Net Flows Slowed in 2024

Although total AUM rose, net flows slowed in 2024. New capital totaled $1.8B, down from $3.2B in 2023. Redemptions were $1.2B, resulting in only modest growth.

Most of that new capital—88%—went into dedicated DC real estate vehicles. Just 12% flowed into DC capital within institutional open-end funds. Retail fund activity remained negligible.

TOTAL PRIVATE REAL ESTATE DC CAPITAL FLOWS OVER THE PAST FIVE YEARS($M)

New Investor Activity Picked Up

Managers saw more first-time DC clients in 2024. New investors accounted for 13.6% of total DC inflows, a sharp rise from 0.2% in 2023. Most of that capital entered dedicated DC vehicles.

Liquidity and Structure Continue to Evolve

Product structure plays a growing role in DC success. Most inflows went to dedicated DC vehicles, which are now the preferred option. Roughly 67% of those vehicles impose a liquidity cap, with a 10% quarterly average.

Asset allocations continue to skew toward private real estate. On average, vehicles allocated 87% to private real estate, 11% to listed REITs, and 2% to cash.

AVERAGE TARGET ALLOCATIONS

DC Staffing Is Still Limited

Despite asset growth, firms remain under-resourced on the DC side. The median number of dedicated DC professionals is just 1.2 per firm. Only 27% plan to hire more in 2025, with each adding just one new staffer.

About half of DC professionals come from real estate backgrounds. Just 30% have prior DC-specific experience.
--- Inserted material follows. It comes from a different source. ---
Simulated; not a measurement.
{"formula": "Li4Ga3Si3O12Cl", "space_group": "P-43n", "property": "band gap", "method": {"name": "HSE06, without phonons or spin–orbit coupling, but for the values that name the coupling", "program": "dft"}, "values": {"band_gap_eV": 6.25, "gap_type": "direct", "valence_top_at": "Γ", "conduction_bottom_at": "Γ", "least_direct_gap_eV": 6.25, "band_gap_with_spin_orbit_eV": 6.24}, "structure": {"cell": {"a": 8.495}, "sites": [["Li", "8e", 0.171, 0.171, 0.171], ["Ga", "6c", 0.25, 0.5, 0], ["Si", "6d", 0.25, 0, 0.5], ["O", "24i", 0.0998, 0.3739, 0.6453], ["Cl", "2a", 0, 0, 0]], "relaxed_in": "r²SCAN", "starting_structure": "a calculated one from the Materials Project"}, "ground_state": {"method": "r²SCAN", "program": "dft", "energy_above_hull_meV_per_atom": 5, "band_gap_eV": 5.25, "magnetic_order": "none"}, "notes_on_the_results": {"notes": ["The valence bands are as high at M, to within 0.01 eV.", "The gap with spin–orbit coupling is HSE06's, less the 0.01 eV that the coupling takes from the gap in r²SCAN on this structure."], "on_the_method": {"known_error": "In our tests on 19 crystals other than halides to which it gave over 6 eV, HSE06 missed the measured gap, mostly an edge of absorption, by 0.65 eV on average, and was usually too narrow."}}, "run_times": {"this_property": ["HSE06 single point with band energies (46 atoms, 3×3×3 k-mesh, bands at 3 k-points): 45 s on 32 vCPUs (AMD EPYC).", "r²SCAN+SOC single point with band energies (46 atoms, 3×3×3 k-mesh, with a search for the band edges over many further k-points): 2.1 min on 16 vCPUs (AMD EPYC).", "Together these used 58 vCPU-minutes.", "Of these, the runs added for a study of the band edges with spin–orbit coupling (methods run: r²SCAN+SOC) used 34 vCPU-minutes.", "A calculation may also rest on runs that weren't added for it."]}}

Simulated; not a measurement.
{"formula": "TlVO2(TeO3)", "space_group": "Pna2_1", "property": "spin–orbit splittings at the band edges", "method": {"name": "r²SCAN with spin–orbit coupling", "program": "dft", "known_error": "In our tests on 11 semiconductors with no atom heavier than tellurium, r²SCAN's split-off energies were typically 5% under the measured ones (in Carrier and Wei, arXiv:cond-mat/0403409), while its gaps are usually too narrow, and its spin splittings have had only one test against measurement (Sakano et al., arXiv:1205.3005)."}, "notes": ["The bands, and so the gap, were made self-consistent with spin–orbit coupling, with no atom moved.", "Coordinates of k are in the reciprocal axes of the conventional cell.", "The remaining notes are on the crystal's structure and ground state.", "In our tests on thirteen oxides of pentavalent V, the gap in r²SCAN was from 13% narrower than the measured one to 30% wider, and more often wider."], "values": {"r²SCAN_gap_without_the_coupling_eV": 2.65, "r²SCAN_gap_with_the_coupling_eV": 2.62, "valence_top_at": "Γ", "conduction_bottom_at": "near k = (0, 0.12, 0)", "valence_spin_splitting_meV": 0, "valence_spin_splitting_coefficient_α_eV_Å": "under 0.05", "conduction_spin_splitting_meV": 21, "conduction_spin_splitting_coefficient_α_eV_Å": 0.14}, "structure": {"cell": {"a": 7.287, "b": 8.646, "c": 7.902}, "sites": [["Tl", "4a", 0.0273, 0.1055, 0], ["V", "4a", 0.2254, 0.7417, 0.1245], ["Te", "4a", 0.0226, 0.5361, 0.8121], ["O", "4a", 0.064, 0.1731, 0.6501], ["O", "4a", 0.1005, 0.5528, 0.0465], ["O", "4a", 0.1288, 0.6334, 0.3546], ["O", "4a", 0.2282, 0.8203, 0.9325], ["O", "4a", 0.2422, 0.4214, 0.76]], "relaxed_in": "r²SCAN", "starting_structure": "a calculated one from the Materials Project"}, "ground_state": {"method": "r²SCAN", "program": "dft", "energy_above_hull_meV_per_atom": 0, "magnetic_order": "none"}, "notes_on_the_results": {"notes": ["Without the coupling, neither edge is a threefold level that lies clear of the other bands, so no split-off energy is given.", "Spins at the valence edge: the band's two branches lie within 1 meV of each other. Near Γ they have no splitting that is linear in k, or one with a coefficient under 0.05 eV Å. The fit gives about 0.026, which is too small to be resolved here.", "Spins at the conduction edge: the band's two branches lie 21 meV apart. The edge lies 0.091 Å⁻¹ from Γ, where time reversal makes them meet, and 6.7 meV lower than the band there. Near Γ they part by 2αk, with a linear coefficient α of 0.14 eV Å along [0 1 0], 0.05 along [1 0 0], and next to nothing at right angles to both. The spins keep mostly to one axis, along [1 0 0]. Their component along it makes up 94% of their squared length, with each direction of k weighted by its splitting squared. But the spin–orbit field that splits the branches keeps less to one axis than the spins do, since they follow it more fully along some axes than along others. The field's share, which is the largest α² over the sum of α² along α's three principal axes, is 88%, and counts as the overall share. Rashba's pattern makes up 74% of the spins' squared length, with the same weights."]}, "run_times": {"this_property": ["r²SCAN+SOC single point with band energies (32 atoms, 24 k-points, with a search for the band edges over many further k-points): 2.1 min on 16 vCPUs (AMD EPYC)."]}}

Why It Matters: DC Plans Are Driving Private Real Estate Growth

Defined contribution plans are no longer a fringe source of capital for private real estate. With $45B in assets and a clear preference for dedicated structures, the market is maturing. But inflows have slowed, suggesting managers must shift their focus.

To stay competitive, firms may need to improve client service, develop more flexible products, and build stronger internal teams.
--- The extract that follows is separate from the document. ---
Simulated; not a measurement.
{"formula": "KYb(CO3)2", "space_group": "C2/c", "property": "band gap", "method": {"name": "HSE06, without phonons or spin–orbit coupling", "program": "dft", "known_error": "We have no test on such magnets, and in our tests on 44 magnetic insulators of 3d metals HSE06 missed the measured gap by 0.7 eV on average."}, "notes": ["Spin–orbit coupling, which is left out, splits a partly filled f shell, and may change this gap markedly.", "Coordinates of k are in the reciprocal axes of the conventional cell.", "The remaining notes are on the crystal's structure and ground state.", "r²SCAN binds trivalent Yb too weakly, by about 0.6 eV for each Yb atom beyond its usual error, and divalent YbCl₂ by 0.4, in our tests against measurement. It also puts Yb's filled 4f levels too high, which narrows the gap of a compound of divalent Yb or closes it.", "r²SCAN can choose the wrong magnetic order, or give one to a crystal that really has none."], "caution": "The crystal's structure or ground state is in some doubt; see the notes after the results.", "structure": {"cell": {"a": 8.372, "b": 9.444, "c": 6.835, "beta": 110.31}, "sites": [["K", "4e", 0, 0.1235, 0.25], ["Yb", "4e", 0, 0.5926, 0.25], ["C", "8f", 0.232, 0.3763, 0.2538], ["O", "8f", 0.0836, 0.3836, 0.104], ["O", "8f", 0.1727, 0.2302, 0.727], ["O", "8f", 0.2309, 0.0196, 0.6184]], "relaxed_in": "r²SCAN", "starting_structure": "a calculated one from the Materials Project"}, "values": {"band_gap_eV": 4.08, "gap_type": "direct", "valence_top_at": "zone-boundary point k = (0, 1, 0)", "conduction_bottom_at": "zone-boundary point k = (0, 1, 0)", "least_direct_gap_eV": 4.08, "band_gap_with_spin_orbit_eV": null}, "ground_state": {"method": "r²SCAN", "program": "dft", "energy_above_hull_meV_per_atom": 0, "band_gap_eV": 0.56, "band_gap_with_spin_orbit_eV": 0.53, "magnetic_order": "ferromagnetic", "kind_of_order_is_decided_in_this_method": false}, "notes_on_the_results": {"notes": ["Both edges belong to the minority spin.", "The conduction bands are as low at a point near k = (0, 0.8, 0), to within 0.01 eV.", "HSE06 with spin–orbit coupling isn't set up here for magnets. The change that the coupling makes in r²SCAN would leave a gap of 4.05 eV, but what it does to this partly filled shell there needn't hold in HSE06.", "The remaining notes are on the crystal's structure and ground state.", "The magnetic order is undecided, since the lowest states are too close to rank with confidence."]}, "run_times": {"this_property": ["HSE06 single point with band energies (20 atoms, 45 k-points, bands at 8 k-points, spin-polarised): 9.9 min on 16 vCPUs (AMD EPYC)."]}}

What’s Next: Building for Scale and Differentiation

Future success will depend on how well managers scale operations and differentiate offerings. Liquidity, transparency, and investor education will be key. Regulatory clarity could also accelerate growth in the DC real estate market.

As capital flows stabilize, product performance and operational readiness will become primary differentiators.